According to PWC, a Receivership is a remedy available to secured creditors to recover amounts outstanding under a secured loan in the event the company defaults on its loan payments. A Receiver may also be appointed in a shareholder dispute to complete a project, liquidate assets or sell a business.
In Kenya, the Central Bank of Kenya (CBK) has previously put over 3 banks under the Kenya Deposit Insurance Corporation (KDIC) receivership which include the recently troubled Imperial Bank, Dubai Bank and now recently Chase Bank.

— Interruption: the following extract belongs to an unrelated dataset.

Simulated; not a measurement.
{"formula": "Zr2Ni2Rh", "space_group": "P4/mbm", "property": "optical response and colour of a metal", "method": {"name": "r²SCAN", "program": "dft", "known_error": "In our tests on 21 metals, its reflectance near 633 nm missed the measured one by 4 percentage points in the median, but by 19 to 28 in copper, TiN and AuAl₂, and in an earlier test by 38 in VN."}, "notes": ["The spectrum is that of independent particles, without local fields or spin–orbit coupling. The free electrons' damping isn't calculated, but taken as 0.1 eV. The transitions between bands are smeared by 0.1 eV, and their lifetimes, which would smooth peaks and dips, are left out.", "A reflectance is a flat surface's at normal incidence, and the colour is that of its mirror reflection in daylight. They and ε are means over polarisations. The film is free-standing and has that mean ε, and the sunlight is AM1.5G. The sphere is far smaller than the wavelength, and a value for a range is a mean over photon energy. The dip is the lowest clear local minimum from 390 to 750 nm, and its place is only rough.", "The lowest plasmon is taken as the first energy at which ε₁ rises through zero with an ε₂ under 2, or under 5 if that zero is sharp. The strongest peak of energy loss can lie far higher. Over 8 eV ε₁ often grazes zero, so the plasmon can be many eV wide, and another zero could have counted. Its energy hasn't been tested against measurement."], "values": {"unscreened_plasma_energy_of_free_electrons_eV": 3.82, "least_unscreened_plasma_energy_over_polarisations_eV": 3.49, "polarisation_of_plasmon_and_onset": "along c", "lowest_plasmon_eV": 10.21, "interband_onset_eV": null, "reflectance_percent": {"450 nm": 52, "550 nm": 51, "633 nm": 56, "650 nm": 57}, "permittivity_at_633_nm": {"ε1": -1.8, "ε2": 18}, "dip_in_reflectance": {"wavelength_nm": 500, "reflectance_percent": 49}, "interband_ε2": {"0.5 eV": 83, "0.75 eV": 40, "1 eV": 34, "1.25 eV": 32, "1.5 eV": 29, "2 eV": 17, "3 eV": 19, "5 eV": 9.5}, "plasmonic_quality_−ε1/ε2_at_633_nm": 0.1, "colour_CIELAB": {"L*": 77, "a*": 4, "b*": 0, "C*": 4}, "sunlight_absorbed_by_an_opaque_piece_percent": 40, "daylight_through_a_10_nm_film_percent": 25, "width_of_hyperbolic_range_eV": 0.0, "absorption_of_a_small_sphere_in_water_um2_per_um3": {"400 to 700 nm": 13, "700 to 1350 nm": 4.9}, "mean_interband_ε2_from_800_to_2500_nm": 38}, "structure": {"cell": {"a": 6.895, "c": 3.273}, "sites": [["Zr", "4g", 0.1797, 0.6797, 0], ["Ni", "4h", 0.3778, 0.8778, 0.5], ["Rh", "2b", 0, 0, 0.5]], "relaxed_in": "r²SCAN", "starting_structure": "a calculated one from the Alexandria database"}, "ground_state": {"method": "r²SCAN", "program": "dft", "energy_above_hull_meV_per_atom": 67, "magnetic_order": "none"}, "notes_on_the_results": {"notes": ["The free electrons' plasma energy is 3.82 eV (3.5 across c and 4.4 along c). The plasmon is given for light polarised along c, where the crystal conducts best. That polarisation's ε₁ first rises through zero at 2.41 eV, but with an ε₂ of 13 that is too damped to count as a plasmon. The lowest zero that is sharp, or has little loss, is the plasmon at 10.21 eV.", "For light polarised along c, the ε₂ of the transitions between bands is already over 1 at 0.3 eV, the lowest energy that is looked at, so no onset is given. A clear window, in which it stays under 1 just above the plasmon, is looked for only where the plasmon lies under 5 eV.", "At 633 nm, by axis, ε is 3.3 + 18i across c and −12 + 17i along c. Depending on the polarisation, it reflects 50% across c and 68% along c, a contrast of 18 points.", "The absorption of a small sphere of it in water has no strong, clear peak between 0.5 and 5 eV, but rises to 56 μm² per μm³ by 5 eV. The sphere's plasmon needs ε₁ near −3.5 and a small ε₂.", "From 1.50 eV to 2.41 eV, ε₁ is negative for one polarisation and positive for another, and that is the widest of several such stretches. But to count as hyperbolic it has to be larger in size than ε₂ in both, and no such range is 0.05 eV wide. Within that stretch it comes nearest at 2.12 eV, where ε is 5.4 + 19i across c and −6.9 + 14i along c."]}, "run_times": {"this_property": ["r²SCAN single point with independent-particle optics (10 atoms, 400 k-points, 200-point k-mesh for the optics, 178 bands, k·p interpolation between the k-points): 1.9 min on 4 vCPUs (Intel Xeon)."]}}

Typically, the process begins with the appointment of a Receiver either by the secured creditor under a security agreement (“Privately Appointed Receivership”) or by the Court on behalf of a secured creditor (“Court Appointed Receivership”). Only a licensed Trustee in Bankruptcy can act as a Receiver.
Privately Appointed Receivers will generally only act on behalf of the secured creditor that appointed them and will realize on the assets specifically covered by the loan agreement. Court Appointed Receivers however, are officers of the Court and act on behalf of all creditors. The powers and rights of Court Appointed Receivers are included in the Court order that appointed them.
The Receiver is appointed to take possession of and sell or liquidate the assets secured by the security agreement in order to repay the outstanding debt.
In a Receivership, a secured creditor or the Court may also appoint a Receiver-Manager to operate and manage the business until it is sold as a going concern.
The Receiver’s duties also include notifying creditors of the receivership and regular reporting to the Official Receiver (a representative of the Office of the Superintendent of Bankruptcy) and/or the Court on the status of the receivership.
Receivership and bankruptcy are not mutually exclusive, they can occur at the same time or a receivership can occur without a company being bankrupt. The same firm may act as Trustee in Bankruptcy and Receiver, but often different firms are appointed to these roles.
The Receiver is tasked with selling the assets secured under the security agreement and after deducting the receivership’s fees and expenses, distributing the proceeds from the sale to creditors on a priority basis. In situations where the proceeds from the sale of assets are not sufficient to fully repay the liabilities of the secured creditor, no realizations will be available for distribution to the unsecured creditors.